Common Abuses in Mandatory Arbitrations
By Mitchell S. Ostwald
The Trial Lawyers for Public Justice ("TLPJ") recently submitted its public comments in response to the Federal Trade Commission ("FTC") and the Department of Commerce ("Department") notice on alternative dispute resolution for consumer transactions in the borderless online market place. The TLPJ's comments urged the FTC and the Department not to support, endorse or encourage the use of mandatory binding predispute arbitration for international online transactions, and suggested that if the use of ADR for online transaction is recommended, that they only encourage the use of ADR that is voluntary (not mandatory), non-binding and post dispute in nature.
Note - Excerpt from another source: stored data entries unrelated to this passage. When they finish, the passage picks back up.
Relaxed structures: SnGeO2

In SnGeO2, every O atom was replaced by S or Se. Each began in the structure of SnGeO2, and the atoms and the lattice relaxed within its symmetry.

SnGeO2 (Cmc21), unstable to distortion according to a learned potential, relaxed in LDA (CP2K):
{"group": "Cmc2_1", "cell": {"a": 4.599, "b": 4.81, "c": 11.08}, "sites": [["Ge", "4a", 0, 0.0042, 0.5044], ["O", "4a", 0, 0.0919, 0.1719], ["O", "4a", 0, 0.3833, 0.5475], ["Sn", "4a", 0, 0.4797, 0.7347]]}

SnGeS2 (Cmc21), unstable to distortion according to a learned potential, relaxed in LDA (CP2K):
{"group": "Cmc2_1", "cell": {"a": 5.539, "b": 5.622, "c": 11.085}, "sites": [["Ge", "4a", 0, 0.0705, 0.998], ["S", "4a", 0, 0.1215, 0.2099], ["S", "4a", 0, 0.36, 0.5059], ["Sn", "4a", 0, 0.4107, 0.7446]]}

SnGeSe2 (Cmc21), relaxed in rev-vdW-DF2 (VASP):
{"group": "Cmc2_1", "cell": {"a": 5.866, "b": 5.906, "c": 11.926}, "sites": [["Ge", "4a", 0, 0.0256, 0.5039], ["Se", "4a", 0, 0.0137, 0.7238], ["Se", "4a", 0, 0.4754, 0.4853], ["Sn", "4a", 0, 0.4812, 0.2455]]}

SnGeSe2 (Cmc21), relaxed in LDA (CP2K):
{"group": "Cmc2_1", "cell": {"a": 5.737, "b": 5.763, "c": 11.612}, "sites": [["Ge", "4a", 0, 0.0255, 0.5021], ["Se", "4a", 0, 0.0116, 0.7258], ["Se", "4a", 0, 0.4816, 0.4857], ["Sn", "4a", 0, 0.4842, 0.2449]]}

Relaxed structures: SrCaBi6

In SrCaBi6, one Bi atom in 24 (next to 8 Bi and 4 Sr) was replaced by Ge, Cd or In. All runs used one cell of 32 atoms, in which the atoms and the lattice relaxed.

SrCaBi6 (P4/mmm), relaxed in r2SCAN:
{"group": "P4/mmm", "cell": {"a": 4.998, "c": 10.086}, "sites": [["Bi", "1c", 0.5, 0.5, 0], ["Bi", "1d", 0.5, 0.5, 0.5], ["Bi", "4i", 0, 0.5, 0.2557], ["Ca", "1b", 0, 0, 0.5], ["Sr", "1a", 0, 0, 0]]}

SrCaBi6 (P4/mmm), relaxed in PBEsol:
{"group": "P4/mmm", "cell": {"a": 4.941, "c": 9.935}, "sites": [["Bi", "1c", 0.5, 0.5, 0], ["Bi", "1d", 0.5, 0.5, 0.5], ["Bi", "4i", 0, 0.5, 0.255], ["Ca", "1b", 0, 0, 0.5], ["Sr", "1a", 0, 0, 0]]}

Ge substituting for Bi (next to 8 Bi and 4 Sr) in SrCaBi6 (P4/mmm), 1 in 24, relaxed in r2SCAN:
{"group": "I4mm", "cell": {"a": 9.879, "c": 20.586}, "sites": [["Bi", "2a", 0, 0, 0.5066], ["Bi", "2a", 0, 0, 0.7434], ["Bi", "2a", 0, 0, 0.9942], ["Bi", "4b", 0, 0.5, 0.0001], ["Bi", "4b", 0, 0.5, 0.2455], ["Bi", "8d", 0, 0.2415, 0.1174], ["Bi", "8d", 0, 0.2465, 0.3764], ["Bi", "8d", 0, 0.2519, 0.8765], ["Bi", "8d", 0, 0.2537, 0.6237], ["Ca", "8c", 0.2463, 0.2463, 0.4992], ["Ge", "2a", 0, 0, 0.2879], ["Sr", "8c", 0.2423, 0.2423, 0.2478]]}

Ge substituting for Bi (next to 8 Bi and 4 Sr) in SrCaBi6 (P4/mmm), 1 in 24, relaxed in PBEsol:
{"group": "I4mm", "cell": {"a": 9.818, "c": 19.932}, "sites": [["Bi", "2a", 0, 0, 0.5029], ["Bi", "2a", 0, 0, 0.747], ["Bi", "2a", 0, 0, 0.9962], ["Bi", "4b", 0, 0.5, 0.2483], ["Bi", "4b", 0, 0.5, 0.4993], ["Bi", "8d", 0, 0.2428, 0.1216], ["Bi", "8d", 0, 0.2447, 0.3755], ["Bi", "8d", 0, 0.2518, 0.8762], ["Bi", "8d", 0, 0.2529, 0.6228], ["Ca", "8c", 0.249, 0.249, 0.4994], ["Ge", "2a", 0, 0, 0.2688], ["Sr", "8c", 0.2445, 0.2445, 0.2488]]}

Cd substituting for Bi (next to 8 Bi and 4 Sr) in SrCaBi6 (P4/mmm), 1 in 24, relaxed in r2SCAN:
{"group": "I4/mmm", "cell": {"a": 9.948, "c": 20.251}, "sites": [["Bi", "2a", 0, 0, 0], ["Bi", "4c", 0, 0.5, 0], ["Bi", "4d", 0, 0.5, 0.25], ["Bi", "4e", 0, 0, 0.2475], ["Bi", "16n", 0, 0.2444, 0.3761], ["Bi", "16n", 0, 0.2514, 0.1299], ["Ca", "8f", 0.25, 0.25, 0.25], ["Cd", "2b", 0, 0, 0.5], ["Sr", "8h", 0.2445, 0.2445, 0]]}

Cd substituting for Bi (next to 8 Bi and 4 Sr) in SrCaBi6 (P4/mmm), 1 in 24, relaxed in PBEsol:
{"group": "I4/mmm", "cell": {"a": 9.818, "c": 20.004}, "sites": [["Bi", "2a", 0, 0, 0], ["Bi", "4c", 0, 0.5, 0], ["Bi", "4d", 0, 0.5, 0.25], ["Bi", "4e", 0, 0, 0.2491], ["Bi", "16n", 0, 0.2459, 0.3752], ["Bi", "16n", 0, 0.2507, 0.1287], ["Ca", "8f", 0.25, 0.25, 0.25], ["Cd", "2b", 0, 0, 0.5], ["Sr", "8h", 0.2467, 0.2467, 0]]}

In substituting for Bi (next to 8 Bi and 4 Sr) in SrCaBi6 (P4/mmm), 1 in 24, relaxed in r2SCAN:
{"group": "I4/mmm", "cell": {"a": 9.955, "c": 20.259}, "sites": [["Bi", "2b", 0, 0, 0.5], ["Bi", "4c", 0, 0.5, 0], ["Bi", "4d", 0, 0.5, 0.25], ["Bi", "4e", 0, 0, 0.2528], ["Bi", "16n", 0, 0.2458, 0.1257], ["Bi", "16n", 0, 0.2506, 0.3707], ["Ca", "8f", 0.25, 0.25, 0.25], ["In", "2a", 0, 0, 0], ["Sr", "8h", 0.2462, 0.2462, 0.5]]}

In substituting for Bi (next to 8 Bi and 4 Sr) in SrCaBi6 (P4/mmm), 1 in 24, relaxed in PBEsol:
{"group": "I4/mmm", "cell": {"a": 9.832, "c": 19.993}, "sites": [["Bi", "2a", 0, 0, 0], ["Bi", "4c", 0, 0.5, 0], ["Bi", "4d", 0, 0.5, 0.25], ["Bi", "4e", 0, 0, 0.2492], ["Bi", "16n", 0, 0.247, 0.374], ["Bi", "16n", 0, 0.2502, 0.1283], ["Ca", "8f", 0.25, 0.25, 0.25], ["In", "2b", 0, 0, 0.5], ["Sr", "8h", 0.2477, 0.2477, 0]]}

Relaxed structures: LaCuIn2

The outermost plane of In on both faces of a (001) film of LaCuIn2 was replaced by Al, Ga or Cd. The film has 12 atoms in its cell. They relaxed, at the in-plane lattice that an earlier step gave it.

A (001) film of LaCuIn2, about 11 Å thick (on the ordered crystal's own axes), relaxed in PBEsol:
12
Lattice="5.9674 0.0073 0 -1.7049 4.169 0 0 0 23.198" pbc="T T F"
In 3.773 1.543 6.578
La 0.758 0.31 7.722
Cu 2.139 3.308 8.084
In 3.611 1.477 9.458
In 0.5 2.638 10.116
Cu 2.12 0.867 11.599
La 3.509 3.868 11.599
In 0.5 2.638 13.082
In 3.611 1.477 13.74
Cu 2.139 3.308 15.114
La 0.758 0.31 15.476
In 3.773 1.543 16.62

A (001) film of LaCuIn2, about 11 Å thick (on the ordered crystal's own axes), with Al for the outermost In, relaxed in PBEsol:
12
Lattice="5.9674 0.0073 0 -1.7049 4.169 0 0 0 23.0418" pbc="T T F"
Al 3.72 1.521 6.735
La 0.745 0.305 7.609
Cu 2.175 3.323 7.919
In 3.598 1.472 9.404
In 0.529 2.65 10.014
Cu 2.117 0.866 11.521
La 3.541 3.881 11.521
In 0.529 2.65 13.028
In 3.598 1.472 13.638
Cu 2.175 3.323 15.123
La 0.745 0.305 15.433
Al 3.72 1.521 16.307

A (001) film of LaCuIn2, about 11 Å thick (on the ordered crystal's own axes), with Ga for the outermost In, relaxed in PBEsol:
12
Lattice="5.9674 0.0073 0 -1.7049 4.169 0 0 0 23.0418" pbc="T T F"
Ga 3.771 1.542 6.758
La 0.74 0.303 7.569
Cu 2.171 3.321 7.938
In 3.579 1.464 9.411
In 0.516 2.644 10.007
Cu 2.102 0.859 11.521
La 3.538 3.88 11.521
In 0.516 2.644 13.035
In 3.579 1.464 13.631
Cu 2.171 3.321 15.104
La 0.74 0.303 15.473
Ga 3.771 1.542 16.283

A (001) film of LaCuIn2, about 11 Å thick (on the ordered crystal's own axes), with Cd for the outermost In, relaxed in PBEsol:
12
Lattice="5.9674 0.0073 0 -1.7049 4.169 0 0 0 23.0418" pbc="T T F"
Cd 3.82 1.562 6.521
La 0.831 0.34 7.74
Cu 2.134 3.306 8.069
In 3.625 1.482 9.381
In 0.44 2.613 10.064
Cu 2.064 0.844 11.521
La 3.431 3.836 11.521
In 0.44 2.613 12.977
In 3.625 1.482 13.661
Cu 2.134 3.306 14.973
La 0.831 0.34 15.302
Cd 3.82 1.562 16.521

In attempting to chronicle common abuses in mandatory arbitrations, the TLPJ discussed some of the most serious and prevalent problems:
Arbitration clauses often impose unreasonably large fees on consumers.
It is much more expensive to initiate an arbitration proceeding than to file a lawsuit through Superior Court and pay a nominal filing fee.
Arbitration clauses that require consumers to travel long distances to resolve their disputes. While the contracts are viewed as adhesion contracts, they require any dispute to go to a single location to resolve that dispute. That means consumers will be forced to arbitrate a claim which would cost more to travel then the dispute in question.
Loser pays provisions. Given that most individual consumer claims are relatively modest in size, the prospect of potentially paying enormous fees to a corporate defendant's high-priced law firm, is all to often enough to deter a consumer from going forward even with a strongest claim.
Arbitration clauses that shorten the statute of limitations.
Clauses that limit the remedies an arbitrator may provide, notwithstanding that a number of courts have refused to enforce clauses of this sort, the judicial reaction is not to deter this type of abuse.
Arbitrators often favor large corporate "repeat player" clients.
The TLPJ concluded that the FTC and the Department should vigorously work to avoid expanding the scope and prevalence of these abuses. As a general rule, the TLPJ supports ADR that is non-binding and truly voluntarily dispute forum. If consumers have a meaningful choice as to whether they will participate in an ADR system, then the persons providing ADR services will have an incentive to design a much fairer ADR system, and consumers will be giving an opportunity to correct their abuse and receive just treatment under the law.